What you need to do
The data below holds the lines to copy: everything from the line containing "frequency 3.9 eV;" to the line containing "frequency 5.4 eV;", both ends included, set down exactly.

Records provided
[Start of Attachment]
Simulation summary

Formula	Space group	Method	Result	expt.
Ga3Rh	Cmcm	r²SCAN	ħω_p,a 3.8 eV; plasma energy ħω_p in the b direction 4.7 eV; plasma frequency ωp along c 4.8 eV	-
YHg3	P63/mmc	PBEsol+SOC	plasma frequency 4.8 eV; square root of the mean-square Fermi velocity 0.63 ×10⁶ m/s; logarithmic average phonon frequency ω_log 6.7 meV; ħω̄_2 8.9 meV; EPC constant λ × second moment of the phonon energy ⟨ω²⟩ 48 meV²; λ-weighted median phonon energy 6.4 meV	-
A15 IrV3	-	r²SCAN	plasma frequency 4.0 eV; square root of the mean-square Fermi velocity 0.44 ×10⁶ m/s; logarithmic average phonon frequency ω_log 25 meV; ħω̄_2 28 meV; EPC constant λ × second moment of the phonon energy ⟨ω²⟩ 180 meV²; λ-weighted median phonon energy 28 meV	-
Au3Rb2	Immm	r²SCAN	plasma frequency 4.0 eV; square root of the mean-square Fermi velocity 0.97 ×10⁶ m/s; logarithmic average phonon frequency ω_log 6.1 meV; ħω̄_2 7.2 meV; EPC constant λ × second moment of the phonon energy ⟨ω²⟩ 14 meV²; λ-weighted median phonon energy 6.3 meV	-
SnPtTb	Pnma	r²SCAN	plasma frequency 3.8 eV; square root of the mean-square Fermi velocity 0.52 ×10⁶ m/s; density of states at the Fermi level for both spins 0.45 per eV per atom; Eliashberg coupling constant λ 0.47; transport EPC parameter 0.48; median phonon energy weighted by α_tr²F(ω)/ω 9.4 meV	-
rock-salt yttrium bismuthide	-	PBEsol+SOC	plasma frequency 2.7 eV; square root of the mean-square Fermi velocity 0.67 ×10⁶ m/s; logarithmic average phonon frequency ω_log 12 meV; ħω̄_2 14 meV; EPC constant λ × second moment of the phonon energy ⟨ω²⟩ 29 meV²; λ-weighted median phonon energy 17 meV	-
AuHf2	I4/mmm	PBEsol+SOC	plasma frequency 3.7 eV; square root of the mean-square Fermi velocity 0.50 ×10⁶ m/s; logarithmic average phonon frequency ω_log 6.6 meV; ħω̄_2 8.8 meV; EPC constant λ × second moment of the phonon energy ⟨ω²⟩ 29 meV²; λ-weighted median phonon energy 5.7 meV	-
Y5Si3	P63/mcm	r²SCAN	ħω_p,a 1.7 eV; plasma frequency ωp along c 1.7 eV	-
Ir2Ta5Ti	P-4m2	PBEsol+SOC	plasma frequency 3.7 eV; square root of the mean-square Fermi velocity 0.40 ×10⁶ m/s; logarithmic average phonon frequency ω_log 17 meV; ħω̄_2 20 meV; EPC constant λ × second moment of the phonon energy ⟨ω²⟩ 130 meV²; λ-weighted median phonon energy 16 meV	-
Zr4BN	Imma	r²SCAN	plasma frequency 2.6 eV; square root of the mean-square Fermi velocity 0.37 ×10⁶ m/s; density of states at the Fermi level for both spins 0.34 per eV per atom; Eliashberg coupling constant λ 0.20; transport EPC parameter 0.22; median phonon energy weighted by α_tr²F(ω)/ω 22 meV	-
FeB-type thorium monosilicide	-	PBEsol+SOC	ħω_p,a 2.1 eV; plasma energy ħω_p in the b direction 2.5 eV; plasma frequency ωp along c 2.7 eV	-
NaCl-type scandium antimonide	-	PBEsol+SOC	plasma frequency 3.0 eV; square root of the mean-square Fermi velocity 0.67 ×10⁶ m/s; density of states at the Fermi level for both spins 0.19 per eV per atom; Eliashberg coupling constant λ 0.12; transport EPC parameter 0.13; median phonon energy weighted by α_tr²F(ω)/ω 26 meV	-
gamma-Nb4N3	-	r²SCAN	plasma frequency 5.5 eV; square root of the mean-square Fermi velocity 0.62 ×10⁶ m/s; density of states at the Fermi level for both spins 0.35 per eV per atom; Eliashberg coupling constant λ 0.88; transport EPC parameter 1.21; median phonon energy weighted by α_tr²F(ω)/ω 17 meV	-
iridium ditelluride	P-3m1	r²SCAN	plasma frequency 4.8 eV; square root of the mean-square Fermi velocity 0.60 ×10⁶ m/s; logarithmic average phonon frequency ω_log 9.1 meV; ħω̄_2 12 meV; EPC constant λ × second moment of the phonon energy ⟨ω²⟩ 130 meV²; λ-weighted median phonon energy 8.9 meV	plasma energy = 4.84 eV (roughly, in the basal plane, at 300 K, by optical reflectance, on a single crystal)
Rh9Y4Ge5	R-3m	r²SCAN	plasma frequency 3.4 eV; square root of the mean-square Fermi velocity 0.39 ×10⁶ m/s; density of states at the Fermi level for both spins 0.49 per eV per atom; Eliashberg coupling constant λ 0.50; transport EPC parameter 0.52; median phonon energy weighted by α_tr²F(ω)/ω 12 meV	-
TaRh2Zn	I4/mmm	r²SCAN	plasma frequency 5.0 eV; square root of the mean-square Fermi velocity 0.70 ×10⁶ m/s; density of states at the Fermi level for both spins 0.28 per eV per atom; Eliashberg coupling constant λ 0.25; transport EPC parameter 0.29; median phonon energy weighted by α_tr²F(ω)/ω 14 meV	-
Ag2La	Imma	r²SCAN	plasma frequency 3.9 eV; square root of the mean-square Fermi velocity 0.42 ×10⁶ m/s; logarithmic average phonon frequency ω_log 7.4 meV; ħω̄_2 8.9 meV; EPC constant λ × second moment of the phonon energy ⟨ω²⟩ 45 meV²; λ-weighted median phonon energy 7.7 meV	-
beta-molybdenum digermanide	-	r²SCAN	plasma frequency 2.2 eV; square root of the mean-square Fermi velocity 0.52 ×10⁶ m/s; logarithmic average phonon frequency ω_log 22 meV; ħω̄_2 25 meV; EPC constant λ × second moment of the phonon energy ⟨ω²⟩ 66 meV²; λ-weighted median phonon energy 24 meV	-
Hf5Si3	P63/mcm	PBEsol+SOC	ħω_p,a 2.5 eV; plasma frequency ωp along c 3.4 eV	-
Mg3PdAg2	P4/mmm	r²SCAN	ħω_p,a 8.2 eV; plasma frequency ωp along c 7.3 eV	-
Laves phase Cu3Mg2Si	-	r²SCAN	plasma frequency 5.4 eV; square root of the mean-square Fermi velocity 0.87 ×10⁶ m/s; density of states at the Fermi level for both spins 0.21 per eV per atom; Eliashberg coupling constant λ 0.20; transport EPC parameter 0.19; median phonon energy weighted by α_tr²F(ω)/ω 26 meV	-
AlNb4C3 MAX phase	-	r²SCAN	ħω_p,a 3.4 eV; plasma frequency ωp along c 2.1 eV	-
CaBi	P63/mmc	r²SCAN	ħω_p,a 1.6 eV; plasma frequency ωp along c 7.9 eV	-
Er4Sb3	I-43d	r²SCAN	plasma frequency 2.4 eV; square root of the mean-square Fermi velocity 0.25 ×10⁶ m/s; logarithmic average phonon frequency ω_log 9.5 meV; ħω̄_2 11 meV; EPC constant λ × second moment of the phonon energy ⟨ω²⟩ 70 meV²; λ-weighted median phonon energy 9.5 meV	-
[End of Attachment]
Exercise solution
Ag2La	Imma	r²SCAN	plasma frequency 3.9 eV; square root of the mean-square Fermi velocity 0.42 ×10⁶ m/s; logarithmic average phonon frequency ω_log 7.4 meV; ħω̄_2 8.9 meV; EPC constant λ × second moment of the phonon energy ⟨ω²⟩ 45 meV²; λ-weighted median phonon energy 7.7 meV	-
beta-molybdenum digermanide	-	r²SCAN	plasma frequency 2.2 eV; square root of the mean-square Fermi velocity 0.52 ×10⁶ m/s; logarithmic average phonon frequency ω_log 22 meV; ħω̄_2 25 meV; EPC constant λ × second moment of the phonon energy ⟨ω²⟩ 66 meV²; λ-weighted median phonon energy 24 meV	-
Hf5Si3	P63/mcm	PBEsol+SOC	ħω_p,a 2.5 eV; plasma frequency ωp along c 3.4 eV	-
Mg3PdAg2	P4/mmm	r²SCAN	ħω_p,a 8.2 eV; plasma frequency ωp along c 7.3 eV	-
Laves phase Cu3Mg2Si	-	r²SCAN	plasma frequency 5.4 eV; square root of the mean-square Fermi velocity 0.87 ×10⁶ m/s; density of states at the Fermi level for both spins 0.21 per eV per atom; Eliashberg coupling constant λ 0.20; transport EPC parameter 0.19; median phonon energy weighted by α_tr²F(ω)/ω 26 meV	-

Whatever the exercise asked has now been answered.